New York-based banking giant Citigroup has reportedly developed a product which could reduce the risk hedge funds and asset management firms are exposed to when they invest in cryptocurrencies. According to the Business Insider, the instrument which was jointly developed by Citigroup’s depository receipts services team and the capital markets origination team is known as Digital Asset Receipt (DAR).
While Citigroup will issue the DAR, a custodian will be responsible for holding the cryptocurrency assets. Upon issuing the receipt, Wall Street clearing and settlement services firm Depository Trust & Clearing Corp will then be informed by the financial giant. This is expected to offer legitimacy to the fledgling asset class as well as provide investors with a new way of tracking an investment within a familiar system.
DAR works in a similar way to the American Depository Receipt (ADR) which allows investors in the United States to own foreign stocks that are not traded on domestic exchanges.
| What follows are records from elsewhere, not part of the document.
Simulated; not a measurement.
{"formula": "Na9GdSi4S12", "space_group": "C2", "property": "magnetic ordering temperature, exchange couplings and magnons", "method": {"name": "r²SCAN fit to collinear orders' energies, with a classical Monte Carlo", "program": "The DFT code and UppASD 6.0.2", "known_error": "Our tests had too few crystals with such spins to give its error."}, "notes": ["These values belong to the calculated collinear order, which may well not be the real one, and another order would have others.", "The couplings are from the energies of collinear orders, with the relaxed crystal held. 10 runs were made, in cells of up to 52 atoms. The k-meshes have 12 points.", "The model leaves out anisotropy, which can hold a collinear order against a small gain.", "The Curie–Weiss temperature is much rougher than an ordering temperature, and can have the wrong sign where couplings compete.", "A coupling's neighbours are the number of such pairs that an atom of its first site has, on average.", "With the same couplings, quantum spins S would have mean-field and Curie–Weiss temperatures (S + 1)/S times as large as these classical ones.", "The model leaves out the spins' dipolar energy, which matters where they order at a few kelvin.", "The remaining notes are on the crystal's structure and ground state.", "The gap in r²SCAN is typically 20 to 30% too narrow, by our tests.", "r²SCAN can choose the wrong magnetic order, or give one to a crystal that really has none."], "caution": "Some of these results are doubtful; see the notes after them.", "values": {"curie_temperature_K": null, "mean_field_temperature_K": null, "curie_weiss_temperature_K": -0.18, "model_keeps_the_order": false, "magnon_bandwidth_meV": null, "mean_spins_with_what_they_induce_μB": {"Gd": 7.0}, "chief_couplings": [{"pair": "Gd–Gd", "distance_Å": 6.68, "neighbours": 2, "J_meV": -0.02}, {"pair": "Gd–Gd", "distance_Å": 9.34, "neighbours": 4, "J_meV": 0.0}]}, "structure": {"cell": {"a": 14.687, "b": 11.531, "c": 6.682, "beta": 98.63}, "sites": [["Na", "2a", 0, 0, 0], ["Na", "2a", 0, 0.3177, 0], ["Na", "2b", 0, 0.8426, 0.5], ["Na", "4c", 0.2453, 0.1676, 0.2391], ["Na", "4c", 0.2473, 0.9856, 0.7535], ["Na", "4c", 0.2484, 0.8415, 0.2533], ["Gd", "2b", 0, 0.4977, 0.5], ["Si", "4c", 0.0788, 0.6662, 0.0233], ["Si", "4c", 0.0796, 0.1615, 0.533], ["S", "4c", 0.1176, 0.3236, 0.3952], ["S", "4c", 0.1176, 0.5113, 0.8742], ["S", "4c", 0.1194, 0.6545, 0.3465], ["S", "4c", 0.1262, 0.817, 0.8945], ["S", "4c", 0.1267, 0.0149, 0.3864], ["S", "4c", 0.1268, 0.1644, 0.8472]], "relaxed_in": "r²SCAN", "starting_structure": "a guess, made by putting other elements into another crystal's structure, and relaxing or resizing it with learned potentials"}, "ground_state": {"method": "r²SCAN", "program": "dft", "energy_above_hull_meV_per_atom": 0, "magnetic_order": "ferromagnetic", "kind_of_order_is_decided_in_this_method": false}, "notes_on_the_results": {"notes": ["They are fitted to E = −Σ J e·e over pairs of unit vectors, so a positive J favours parallel spins. There are 2 couplings, out to 9.3 Å, which take in those of longer bonds. The fit misses the energies by 0.00 meV per spin, where those energies span 0.05 meV per spin.", "All of one atom's couplings add up to: Gd −0.05 meV.", "Cooled in UppASD, the model ends in another collinear order, 0.05 meV per spin below this order. In that state the Gd–Gd pairs at 6.68 Å that are parallel in this order have a mean cosine of −1.00, and the Gd–Gd pairs at 9.34 Å that are parallel in this order have a mean cosine of −1.00.", "In a classical Monte Carlo (UppASD) the cooled state orders at 0.06 K, against 0.18 K in mean field. Since that state isn't the collinear order that was calculated, neither of its temperatures is given as a value.", "The remaining notes are on the crystal's structure and ground state.", "The magnetic order is undecided, since the lowest states are too close to rank with confidence."]}, "run_times": {"this_property": ["r²SCAN single point, 10 runs (52 atoms, 12 k-points, spin-polarised): 12 to 37 s each on 16 vCPUs, summing to 3.4 min.", "UppASD, classical Heisenberg Monte Carlo temperature scan with the model's ground state (1 spin and 3 couplings per cell, supercells of some thousands of spins): 25 s on 16 vCPUs (Intel Xeon).", "Together these used 61 vCPU-minutes."]}}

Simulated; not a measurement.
{"formula": "SrPuO3", "space_group": "Pnma", "property": "orbital make-up of the electronic states", "method": {"name": "r²SCAN+U (U = 1 eV on Pu), with Löwdin's projections of the states", "program": "dft", "known_error": "We haven't tested it with a U on an f shell, and without a U another choice of orbitals often changes a share by 10 to 60% of itself, and typically moves a centre by 0.1 eV, or by 0.3 for an early metal's d and 0.7 for a metal's p."}, "notes": ["The DFT code projects the states on free atoms' orbitals, made orthogonal by Löwdin's method, and our own script averages over energy, so counts and shares are approximate.", "A shell's centre is the mean energy of the middle 80% of its filled states, over all its element's atoms, and its marks are the means around their 10% and 90% points. Its count includes its share of the bonds, so a formally empty shell has one too.", "What a shell has below the lowest energy that is counted, as in the 2s bands of N, O and F, is left out, so its count can be short.", "Energies are from the valence-band top, and states are counted down to −12 eV. A shell may have gaps between its marks, so its centre is a mean and needn't be a level. Weight in a distant band can pull a mark far out, and the centre too.", "The U lowers the filled states of the shell that it acts on and raises the empty ones, so these figures depend on its size.", "In reality the 5f states of Pu are much changed by spin–orbit coupling and by correlation, which are left out, so their figures are only a rough guide.", "The shares of the highest filled and the lowest empty state are means over any states that are degenerate with them. Those within 0.3 eV can differ, since a flatter band nearby can outweigh that state.", "The rest of the states lies in shells that aren't named, such as most elements' outer s, or in no orbital, as between the atoms. Most metals' empty p shells aren't projected on, so their neighbours' counts and shares take in part of that weight.", "The empty d shell of Sr is projected on for the shares, and not for the counts.", "The d shells of Sr and Pu are wide enough to take in part of the neighbours' states, so their weight in the filled states can be too high.", "The remaining notes are on the crystal's structure and ground state.", "r²SCAN+U can choose the wrong magnetic order, or give one to a crystal that really has none."], "caution": "The crystal's structure or ground state is in some doubt; see the notes after the results.", "values": {"filled_shells": {"Pu 6d": {"electrons_per_atom": 1.5, "centre_eV": -3.76, "lower_mark_eV": -4.5, "upper_mark_eV": -2.5}, "Pu 5f": {"electrons_per_atom": 4.8, "centre_eV": -1.55, "lower_mark_eV": -3.4, "upper_mark_eV": -0.4}, "O 2p": {"electrons_per_atom": 4.9, "centre_eV": -2.97, "lower_mark_eV": -4.2, "upper_mark_eV": -1.7}}, "shares_within_0.3_eV_of_the_valence_band_top_percent": {"Pu 5f": 70, "O 2p": 26, "Sr 4d": 1, "Pu 6d": 1, "the rest": 3}, "shares_within_0.3_eV_of_the_conduction_band_bottom_percent": {"Pu 5f": 91, "O 2p": 5, "Sr 4d": 1, "Pu 6d": 1, "the rest": 2}, "shares_of_the_highest_filled_state_percent": {"Pu 5f": 75, "O 2p": 23, "the rest": 2}, "shares_of_the_lowest_empty_state_percent": {"Pu 5f": 96, "Sr 4d": 2, "O 2p": 1, "the rest": 1}, "other_spins_edge_below_the_valence_band_top_eV": 1.56, "other_spins_edge_above_the_conduction_band_bottom_eV": 1.2, "top_and_bottom_have_opposite_spins": false}, "structure": {"cell": {"a": 6.164, "b": 8.56, "c": 5.965}, "sites": [["Sr", "4c", 0.048, 0.25, 0.4864], ["Pu", "4a", 0, 0, 0], ["O", "4c", 0.4521, 0.25, 0.6044], ["O", "8d", 0.2043, 0.5574, 0.7022]], "relaxed_in": "r²SCAN+U (U = 1 eV on Pu)", "starting_structure": "a calculated one from the Open Quantum Materials Database"}, "ground_state": {"method": "r²SCAN+U", "program": "dft", "energy_above_hull_meV_per_atom": 26, "magnetic_order": "ferromagnetic"}, "notes_on_the_results": {"notes": ["The remaining notes are on the crystal's structure and ground state.", "The ground state's moments on plutonium are the spins alone, without the orbital moments that spin–orbit coupling brings. The real moments on plutonium, and their order, may be quite different, or they may vanish.", "The electrons with a U may settle in several states, and this is the lowest that a search found in this cell."]}, "run_times": {"this_property": ["r²SCAN+U single point with density of states, 2 runs (20 atoms, 60 k-points, 630-point k-mesh for the density of states, spin-polarised): 2.0 to 2.3 min each on 16 vCPUs (Intel Xeon).", "Of these, the runs added for the analysis of the shells (methods run: r²SCAN+U) used 32 vCPU-minutes.", "Of these, the runs added for the analysis of the band edges (methods run: r²SCAN+U) used 37 vCPU-minutes.", "A calculation may also rest on runs that weren't added for it."]}}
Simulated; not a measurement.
{"formula": "KBaScCl6", "space_group": "P-31c", "property": "relaxed structure and formation energy", "method": {"name": "r²SCAN+rVV10", "program": "dft"}, "notes": ["A learned potential took the relaxation's first steps, and DFT finished it. No distortion of lower symmetry was looked for, except any that an order of spins or orbitals brings, so the crystal may be unstable against one.", "The hull is built from a list of measured and predicted phases of these elements, in the same method. Most of those were relaxed by a learned potential and then loosely by DFT, which in a few left the potential's cell as it was.", "In our tests the cohesive energies of 22 transition metals missed by 0.4 eV per atom on average, and a compound carries its elements' errors in proportion.", "The formation energy is relative to bcc K, bcc Ba, hcp Sc (ferromagnetic in r²SCAN+rVV10, unlike the real metal; the moments lower that metal by about 40 meV per Sc atom) and Cl₂ molecules.", "Our list of phases has no other structure of this formula, so none was compared.", "The gap of a halide in r²SCAN+rVV10 is typically 25 to 35% too narrow, by our tests."], "values": {"formation_energy_eV_per_atom": -2.6, "energy_above_hull_meV_per_atom": 57, "cohesive_energy_eV_per_atom": 4.29, "band_gap_eV": 4.45, "gap_is_direct": true, "least_direct_gap_eV": 4.45, "density_g_per_cm3": 2.59, "volume_Å3_per_atom": 30.95, "magnetic_order": "none", "dimensions_of_bonding": 3, "is_polar": false, "nearest_neighbours_Å": {"Sc–Cl": 2.49, "Ba–Cl": 3.07, "K–Cl": 3.1}, "neighbours": {"K": "6 Cl at 3.10 Å [KCl₆ octahedron, angles 81 to 99°]", "Ba": "6 Cl at 3.07 Å", "Sc": "6 Cl at 2.49 Å [ScCl₆ octahedron]", "Cl": "1 Sc at 2.49 Å, 1 Ba at 3.07 Å and 1 K at 3.10 Å"}, "lowest_mixture_of_other_formulas": [{"formula": "K3ScCl6", "space_group": "P2_1/c", "share_of_atoms": 0.37, "formation_energy_eV_per_atom": -2.438, "structure_is_from": "the Materials Project"}, {"formula": "BaCl2", "space_group": "Pnma", "share_of_atoms": 0.333, "formation_energy_eV_per_atom": -3.03, "structure_is_from": "the Materials Project"}, {"formula": "ScCl3", "space_group": "R-3", "share_of_atoms": 0.296, "formation_energy_eV_per_atom": -2.51, "structure_is_from": "the Materials Project"}], "energy_above_that_mixture_meV_per_atom": 57}, "structure": {"cell": {"a": 7.423, "c": 11.676}, "sites": [["K", "2b", 0, 0, 0], ["Ba", "2c", "1/3", "2/3", 0.25], ["Sc", "2d", "2/3", "1/3", 0.25], ["Cl", "12i", 0.0577, 0.3911, 0.6278]], "relaxed_in": "r²SCAN+rVV10", "before_relaxation": {"source": "a calculated one from the Alexandria database", "space_group": "P-31c", "cell": {"a": 7.48, "c": 12.576}, "sites": [["K", "2b", 0, 0, 0], ["Ba", "2c", "1/3", "2/3", 0.25], ["Sc", "2d", "2/3", "1/3", 0.25], ["Cl", "12i", 0.0576, 0.3924, 0.6347]]}}, "notes_on_the_results": {"notes": ["Through its 6 Cl, Ba shares edges with 3 Sc. Through its 6 Cl, Sc shares edges with 3 Ba. That count leaves out K.", "No moments survive from a start with parallel spins.", "The band gap is direct, at Γ. The conduction bands are as low at M, to within 0.01 eV."], "on_the_method": {"known_error": "On compounds with a large volume per atom in our tests, it missed measured formation enthalpies by 0.06 eV per atom and volumes by 1.7% on average. Its competing phases and elements may have used any of our builds. Put on one zero, their energies agreed within 0.13 meV per atom in nine of ten, but about one magnetic run in fifty ended in another state."}}, "run_times": {"relaxation_and_ground_state": ["The learned potential PET-MAD, first guess at the structure, which DFT may not use (18 atoms): 10 s on 4 vCPUs (AMD EPYC).", "r²SCAN+rVV10 single point (18 atoms, 18 k-points, spin-polarised): 26 s on 4 vCPUs (Intel Xeon).", "r²SCAN+rVV10 single point (18 atoms, 81 k-points): 7 s on 16 vCPUs (Intel Xeon).", "r²SCAN+rVV10 relaxation (18 atoms, 18 k-points, 6 steps): 9 s on 16 vCPUs (Intel Xeon).", "r²SCAN+rVV10 single point with band energies (18 atoms, 18 k-points, bands at 25 k-points): 11 s on 16 vCPUs (Intel Xeon).", "r²SCAN+rVV10 single point with band energies (18 atoms, 18 k-points, bands at 9 k-points): 22 s on 4 vCPUs (Intel Xeon).", "Together these used 11 vCPU-minutes."]}}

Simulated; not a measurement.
{"formula": "B13C2", "space_group": "R-3m", "property": "phonon-limited electrical resistivity", "method": {"name": "Harmonic phonons and their coupling to the electrons by linear response in r²SCAN, without spin–orbit coupling, and then the Boltzmann equation, whose result our own script scales to the converged plasma energy", "program": "dft", "known_error": "In our tests it gave 0.35 to 1.6 times the measured resistivities of 37 compounds, and typically 0.85 times."}, "notes": ["The mesh of phonons stands for a supercell 12 Å wide. The electrons' smearing of 0.4 eV, with which the phonons were calculated, can hide a weak charge-density wave. For the sums over the Fermi surface, the phonons and their coupling were interpolated onto a much denser mesh.", "The resistivity that is given without an axis is the inverse of the conductivity's mean over directions, the mean free path is a mean too, and the plasma energy a root mean square.", "In our tests on 20 superconductors, λ in r²SCAN was typically 1.5 times the value inferred from experiment."], "caution": "Some of these results are doubtful; see the notes after them.", "structure": {"cell": {"a": 5.646, "c": 12.091}, "sites": [["B", "3a", 0, 0, 0], ["B", "18h", 0.1054, 0.8946, 0.3868], ["B", "18h", 0.1616, 0.8384, 0.1418], ["C", "6c", 0, 0, 0.1189]], "relaxed_in": "r²SCAN", "starting_structure": "a calculated one from the Materials Project"}, "values": {"resistivity_300K_microohm_cm": 47, "resistivity_by_axis_300K_microohm_cm": {"a": 66, "c": 29}, "resistivity_rise_300K_percent_per_K": 0.68, "resistivity_77K_microohm_cm": 0.93, "resistivity_of_8nm_wire_along_best_of_three_axes_300K_microohm_cm": 42, "current_weighted_mean_free_path_300K_nm": 4.4, "drude_lifetime_300K_fs": 10, "electronic_thermal_conductivity_by_wiedemann_franz_300K_W_per_m_K": 16, "plasma_energy_eV": 3.2, "plasma_energy_by_axis_eV": {"a": 2.7, "c": 4.1}, "root_mean_square_fermi_speed_1e6_m_per_s": 0.38, "states_of_both_spins_at_fermi_level_per_eV_per_atom": 0.2, "electron_phonon_coupling_lambda": 0.78, "transport_electron_phonon_coupling": 0.79, "phonon_energy_below_which_half_of_the_transport_coupling_lies_meV": 76, "phonon_energy_below_which_half_of_the_resistivity_at_77K_lies_meV": 28}, "ground_state": {"method": "r²SCAN", "program": "dft", "energy_above_hull_meV_per_atom": 0, "magnetic_order": "none"}, "notes_on_the_results": {"notes": ["In μΩ cm, the resistivity is 1207 times the transport coupling, λ_tr, over the square of the plasma energy in eV, times 0.53 for how fully 300 K excites the phonons, and times 0.97 for the rest: the current favours the states that scatter least, and the bands change within kT of the Fermi level. The rise with temperature and the value at 77 K are by Ziman's formula, which at 77 K lay 10 to 80% above the full Boltzmann equation in our tests.", "The wire is a square one along c, the best of three directions at right angles, whose walls scatter every electron diffusely. Wires in other directions may differ: in our two tests on cubic metals, they gave up to 7% more in NiAl, and about twice as much in ReO₃.", "The mean free path isn't scaled to the converged plasma energy, and its convergence with the mesh for the Fermi surface wasn't checked. With an eighth of the points on the mesh for the Fermi surface, the resistivity comes out within 1%, and the wire's differs by 1%. The full mesh's density of states is within 3% of the converged one. The phonons' own mesh wasn't refined. At q = (0, 0, 1.5) and q = (0.5, 0, 0.5) in the reciprocal axes of the cell that is given, where a distortion would double the primitive cell, the phonons are merely interpolated, so an instability there could be missed."]}, "run_times": {"this_property": ["r²SCAN single point, 2 runs (15 atoms): 6 s (80 k-points) and 11 s (784 k-points) on 4 vCPUs (AMD EPYC).", "r²SCAN relaxation (15 atoms, 7×7×7 k-mesh, 4 steps): 6 s on 16 vCPUs (AMD EPYC).", "r²SCAN DFPT electron–phonon coupling with its ground state, Boltzmann resistivity and Eliashberg equations (15 atoms, 432 k-points, 16-point q-mesh, 8,192-point fine k- and q-mesh): 29 min on 60 vCPUs (Intel Xeon).", "Together these used 29 vCPU-hours."]}}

With the ADR, U.S. citizens and residents are able to invest in foreign stocks where a bank acts as a custodian while the investors issued with a depository receipt. Having started issuing ADRs around nine decades ago, Citigroup is now one of the biggest issuers of American Depository Receipts in the world.
However, no information is available regarding when the crypto product will be launched by Citigroup. It is also not clear how regulators would view the instrument especially coming after several bitcoin exchanged-traded funds (ETFs) offered by ProShares, Direxion and GraniteShares companies, as well as by Winklevoss brothers, were rejected by the U.S. Securities and Exchange Commission (SEC).